Saturday, December 20, 2008

Visit to a village

Last weekend I visited the family of one of my new Chinese friends, a girl who studies English at the Beijing language University. This girl comes from a tiny little village outside Beijing, in Shunyi district. The village is actually very close to Beijing in geographical terms, but of course it feels a million miles removed from China's capital. All I had to do to get there was take a bus for an hour to a town called Yangzhen, where I was met by the girl herself, and then another local bus for about ten minutes. In the bus, which was unbelievably crowded, I attracted the curiosity of the driver, who asked my friend where I was from, what I was doing in his hometown, and why he had never seen me around there before (!)
When I got off at the tiny hamlet the girl comes from, which is called 荣各庄 (Rong Ge Zhuang) the first thing which struck me was the fair amount of snow on the ground. The countryside around Beijing gets considerably colder then the city itself, where there had only been a very slight snowfall a few days earlier, but there was no snow to be seen on the ground. The village itself must only have contained a few hundred people, a thousand at best. Foreigners are obviously unheard of in such places, so I attracted a fair amount of stares. The girl's family was very nice, although of course proper communication could only occur through her translation, since my Chinese is still pretty dreadful. Her parents are basically farmers, and there was a large number of small pigs living in sheds in their front yard. Her sister works in a shop in the nearby town. The house itself was quite large, but the conditions inside were very simple. There was no private bathroom, but just a comunal bathroom in the field outside shared by quite a few families, which consisted of nothing more than a hole in the ground. There were no taps with running water inside the house, but there was an outside tap which apparently works for 12 hours a day, and the family always keeps water stored in the kitchen. What struck me most was how freezing the house was inside. Although there were some radiators, the heating was completely inadequate, and I kept my coat on pretty much the whole time I was there. The only really warm place in the house were a couple of beds of the kind which are often used in the countryside in northern China, which are made of bricks and have hot water running through them to keep them warm. I slept on one, while the whole of the girl's family slept together on the other one in a different room, even though there would have been single beds available for my friend and her sister, both in their twenties, but I suppose that it was too cold to sleep on any of the other beds. Luckily I never needed to get up to go the bathroom in the middle of the night, since putting my coat on and going outside in the freezing cold wouldn't have been too pleasant. The house had an internet connection for my friend and her sister to use, although it was rather unreliable.
The supper was very tasty, and it consisted of meat and vegetables which had to be cooked on the spot in a large pot of boiling water in the middle of the table, in the Chinese style. The parents seemed quite happy to have a foreign guest, certainly the first one they'd ever had. After supper, I was introduced to a neighbour, a young woman who works in Beijing but comes back in the weekends, who spoke a little bit of an English and wanted to practice.

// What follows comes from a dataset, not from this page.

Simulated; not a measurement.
{"formula": "CsSO3Cl", "space_group": "P2_1/c", "property": "effective masses", "method": {"name": "r²SCAN without spin–orbit coupling or phonons, as the bare bands' conductivity masses, averaged over each edge's carriers at 300 K", "program": "The DFT code and BoltzTraP2 26.3.1"}, "notes": ["A carrier's mass is the harmonic mean over directions.", "The distance to the next band is the least at one k-point, among the states within 0.1 eV of the edge.", "A density-of-states mass gives the effective density of states at 300 K, and can lie under the conductivity mass where a band isn't parabolic.", "Values are capped at 50 mₑ. A heavier mass is only rough, and the interpolation's noise can make it far too light.", "Coordinates of k are in the reciprocal axes of the conventional cell.", "The remaining notes are on the crystal's structure and ground state.", "The gap in r²SCAN is typically 20 to 30% too narrow, by our tests."], "caution": "Some of these results are doubtful; see the notes after them.", "values": {"electron_mass_mₑ": 3.1, "electron_masses_by_direction_mₑ": {"at 16° from the normal to the bc plane": 1.8, "along b": 3.4, "at 16° from c": 12}, "electron_density_of_states_mass_mₑ": 2.8, "effective_density_of_conduction_states_at_300_K_per_cm3": 1.2e+20, "conduction_bottom_at": "Γ", "distance_to_the_next_conduction_band_eV": 0.03, "hole_mass_mₑ": 49, "hole_masses_by_direction_mₑ": {"at 5° from a": 35, "along b": 40, "at 5° from the normal to the ab plane": "over 50"}, "hole_density_of_states_mass_mₑ": 27, "effective_density_of_valence_states_at_300_K_per_cm3": 3.6e+21, "valence_top_at": "near k = (0.24, 0, −0.52)", "distance_to_the_next_valence_band_eV": 0.0}, "structure": {"cell": {"a": 8.191, "b": 8.209, "c": 8.159, "beta": 112.58}, "sites": [["Cs", "4e", 0.2365, 0.0883, 0.2218], ["S", "4e", 0.2085, 0.5578, 0.211], ["Cl", "4e", 0.4011, 0.6985, 0.4165], ["O", "4e", 0.0887, 0.6808, 0.105], ["O", "4e", 0.1387, 0.0462, 0.8123], ["O", "4e", 0.3151, 0.0255, 0.6313]], "relaxed_in": "r²SCAN", "starting_structure": "a guess, made by putting other elements into another crystal's structure, and relaxing or resizing it with learned potentials"}, "ground_state": {"method": "r²SCAN", "program": "dft", "energy_above_hull_meV_per_atom": 0, "magnetic_order": "none"}, "notes_on_the_results": {"notes": ["The valence band comes within 0.02 eV of its top at Γ too.", "Holes, whose edge lies at a point near k = (0.24, 0, −0.52): 35.4 mₑ at 5° from a, 40.5 along b and 120 at 5° from the normal to the ab plane, with a harmonic mean of 49.2. Their band comes within 0.02 eV of that edge at Γ, where the gap counts as direct. Their density-of-states mass, with all bands and valleys, is 27.4 mₑ. At the edge's own wavevector, the next band lies 0.04 eV lower. Among the states within 0.1 eV of the edge, that vertical distance falls to zero.", "A check of the slopes at some points suggests that the interpolation makes the holes about 8% too heavy."], "on_the_method": {"known_error": "We have no test on bands as narrow as its electrons' and holes', whose masses depend strongly on the functional, and whose real carriers often hop as small polarons."}}, "run_times": {"this_property": ["r²SCAN single point with band energies, 5 runs (24 atoms, 3×3×3 k-mesh): from 17 s (bands at 39 k-points) to 45 s (bands at 320 k-points) on 16 vCPUs (Intel Xeon), summing to 2.8 min.", "r²SCAN single point with band energies (24 atoms, 3×3×3 k-mesh, bands at 1 k-point): 33 s on 4 vCPUs (Intel Xeon).", "BoltzTraP2, band interpolation and Boltzmann transport (24 atoms, 15 bands, 466 irreducible k-points): 6 s on 4 vCPUs (Intel Xeon).", "Together these used 47 vCPU-minutes."]}}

The next morning I went for a walk around the village and took some photos, which you can see here. I was told that the villages in the municipality of Beijing, such as this one, tend to be better off then villages in other provinces, because they benefit from the capital's proximity. For instance, this village had cement roads, which you would not find in rural areas in many other parts of China. The extremely flat landscape and the snow reminded me a bit of Russia.